IRAQ: the UN High Commissioner for Human Rights in January denounced the "monstrous" contempt for human life there of IS, which has killed dozens of civilians this year.

Lebanon's Shiite movement Hezbollah is fighting the Islamic State group in Iraq, its chief Hassan Nasrallah revealed for the first time Monday in a speech beamed to supporters.

"We may not have spoken about Iraq before, but we have a limited presence because of the sensitive phase that Iraq is going through," Nasrallah said, referring to ongoing clashes between Iraq's army, militias and Kurdish forces against the IS jihadists.

Hezbollah is already fighting in Syria, alongside President Bashar al-Assad's forces.

Nasrallah's speech comes two days after his leading Lebanese opponent, former prime minister Saad Hariri, called on Hezbollah to withdraw from Syria.

"I say to those who call on us to withdraw from Syria, let's go together to Syria," said Nasrallah.

"I say, come with us to Iraq, and to any place where we can fight this threat that is threatening our (Muslim) nation and our region," he added, referring to IS and the Al-Qaeda affiliated Al-Nusra Front.

Both Sunni jihadist movements control large swathes of Syria, while IS is also present in Libya, where on Monday it claimed the beheading of 21 Coptic Christian Egyptian hostages.

Nasrallah condemned the brutal killings as "an awful, heinous crime", while branding the Al-Nusra Front and IS as having "the same essence, ideology, culture and methodology".

"The only difference between them was over leadership, but they are essentially one and the same," said Nasrallah.

"All the takfiri (extremist Sunni) currents must be fought, without distinction."

- 'More crises, more confrontations' -

Nasrallah's speech comes just over a week after Hezbollah, the Syrian army and pro-regime militias launched a major offensive against rebels and their Al-Nusra Front allies in southern Syria.

Nasrallah meanwhile said it made no sense for unnamed Gulf countries -- in an apparent reference to Saudi Arabia and Qatar -- as well as Jordan to fight IS, while allegedly supporting the Al-Nusra Front.

Hezbollah, like Assad's regime, brands all those fighting Damascus as "terrorists". Neither recognises the presence of non-jihadist groups seeking Assad's ouster.

"How can some countries in the Gulf take part in the (US-led) international coalition against Daesh, while giving money and weapons to the Al-Nusra Front... How is that logical?" he said, using the pejorative Arabic acronym "Daesh" to refer to IS.

In August, a US-led coalition launched strikes against IS positions in Iraq.
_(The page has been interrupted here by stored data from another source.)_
Relaxed structures: TaNbO5

A uniaxial stress strained TaNbO5 along [010]. Positive strain is tensile. Indices refer to the conventional cell of the ordered crystal (C2/m). The atoms and the rest of the lattice relaxed, so that the only stress is the imposed one.

TaNbO5 (C2/m), unstable to distortion according to a learned potential, relaxed in r2SCAN (VASP):
{"group": "C2/m", "cell": {"a": 7.681, "b": 7.72, "c": 6.823, "beta": 106.67}, "sites": [["Nb", "4i", 0.1774, 0.5, 0.2139], ["O", "4i", 0.0903, 0.5, 0.8668], ["O", "4i", 0.0927, 0, 0.8724], ["O", "4i", 0.2484, 0, 0.4976], ["O", "8j", 0.1779, 0.2512, 0.2011], ["Ta", "4i", 0.1778, 0, 0.2043]]}

TaNbO5 (C2/m), -1.2% uniaxial strain along [010], relaxed in r2SCAN (VASP):
{"group": "C2/m", "cell": {"a": 7.708, "b": 7.628, "c": 6.891, "beta": 108.42}, "sites": [["Nb", "4i", 0.1781, 0.5, 0.2153], ["O", "4i", 0.0853, 0.5, 0.8668], ["O", "4i", 0.0881, 0, 0.8727], ["O", "4i", 0.249, 0, 0.4967], ["O", "8j", 0.1945, 0.2514, 0.2009], ["Ta", "4i", 0.179, 0, 0.2031]]}

TaNbO5 (C2/m), -1.2% uniaxial strain along [010], relaxed in PBEsol (VASP):
{"group": "C2/m", "cell": {"a": 7.703, "b": 7.624, "c": 6.875, "beta": 108.71}, "sites": [["Nb", "4i", 0.1785, 0.5, 0.2138], ["O", "4i", 0.0851, 0.5, 0.868], ["O", "4i", 0.0875, 0, 0.8725], ["O", "4i", 0.2496, 0, 0.4972], ["O", "8j", 0.1977, 0.2515, 0.202], ["Ta", "4i", 0.1795, 0, 0.2028]]}

TaNbO5 (C2/m), -2.4% uniaxial strain along [010], relaxed in r2SCAN (VASP):
{"group": "C2/m", "cell": {"a": 7.744, "b": 7.535, "c": 6.968, "beta": 110.25}, "sites": [["Nb", "4i", 0.1805, 0.5, 0.2166], ["O", "4i", 0.0813, 0.5, 0.869], ["O", "4i", 0.0838, 0, 0.8745], ["O", "4i", 0.2496, 0, 0.4962], ["O", "8j", 0.2124, 0.2515, 0.2062], ["Ta", "4i", 0.1818, 0, 0.2026]]}

TaNbO5 (C2/m), -2.4% uniaxial strain along [010], relaxed in PBEsol (VASP):
{"group": "C2/m", "cell": {"a": 7.732, "b": 7.532, "c": 6.955, "beta": 110.61}, "sites": [["Nb", "4i", 0.1817, 0.5, 0.2149], ["O", "4i", 0.0812, 0.5, 0.8706], ["O", "4i", 0.0834, 0, 0.8746], ["O", "4i", 0.2499, 0.5, 0.503], ["O", "8j", 0.2164, 0.2516, 0.2089], ["Ta", "4i", 0.1831, 0, 0.2027]]}

TaNbO5 (C2/m), -3.6% uniaxial strain along [010], relaxed in r2SCAN (VASP):
{"group": "C2/m", "cell": {"a": 7.761, "b": 7.443, "c": 7.085, "beta": 113.03}, "sites": [["Nb", "4i", 0.1881, 0.5, 0.2186], ["O", "4i", 0.0768, 0.5, 0.8745], ["O", "4i", 0.0786, 0, 0.8785], ["O", "4i", 0.2498, 0, 0.4964], ["O", "8j", 0.2375, 0.2514, 0.2205], ["Ta", "4i", 0.1896, 0, 0.2041]]}

TaNbO5 (C2/m), -3.6% uniaxial strain along [010], relaxed in PBEsol (VASP):
{"group": "C2/m", "cell": {"a": 7.741, "b": 7.439, "c": 7.066, "beta": 113.23}, "sites": [["Nb", "4i", 0.1895, 0.5, 0.2168], ["O", "4i", 0.0772, 0.5, 0.8758], ["O", "4i", 0.0786, 0, 0.8788], ["O", "4i", 0.2495, 0.5, 0.5026], ["O", "8j", 0.2407, 0.2515, 0.2228], ["Ta", "4i", 0.1911, 0, 0.2048]]}

TaNbO5 (C2/m), -3.6% uniaxial strain along [010], other dimensions held, relaxed in r2SCAN (VASP):
{"group": "C2/m", "cell": {"a": 7.68, "b": 7.443, "c": 6.824, "beta": 106.69}, "sites": [["Nb", "4i", 0.1707, 0.5, 0.2166], ["O", "4i", 0.0867, 0.5, 0.8656], ["O", "4i", 0.0894, 0, 0.8707], ["O", "4i", 0.2496, 0, 0.4956], ["O", "8j", 0.1964, 0.252, 0.1923], ["Ta", "4i", 0.172, 0, 0.2024]]}

TaNbO5 (C2/m), -3.6% uniaxial strain along [010], other dimensions held, relaxed in PBEsol (VASP):
{"group": "C2/m", "cell": {"a": 7.677, "b": 7.439, "c": 6.802, "beta": 106.8}, "sites": [["Nb", "4i", 0.1705, 0.5, 0.215], ["O", "4i", 0.0871, 0.5, 0.8674], ["O", "4i", 0.0894, 0, 0.871], ["O", "4i", 0.2495, 0.5, 0.5038], ["O", "8j", 0.2, 0.252, 0.1944], ["Ta", "4i", 0.1721, 0, 0.202]]}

In September, the campaign was expanded to include targets in Syria.

Nasrallah went on to call on Gulf states that support the Syrian opposition to help pave the way for a political solution to a conflict that has claimed more than 210,000 lives since 2011.

"In Syria, the game is over," said Nasrallah, in reference to the ongoing fighting.

"The gates to a political solution should be opened," he said, "and the non-extremist opposition... must enter into a settlement with the regime, because the regime is ready for a settlement."

Nasrallah also warned that "the region is going in the direction of more crises, more confrontations, and new fronts are opening".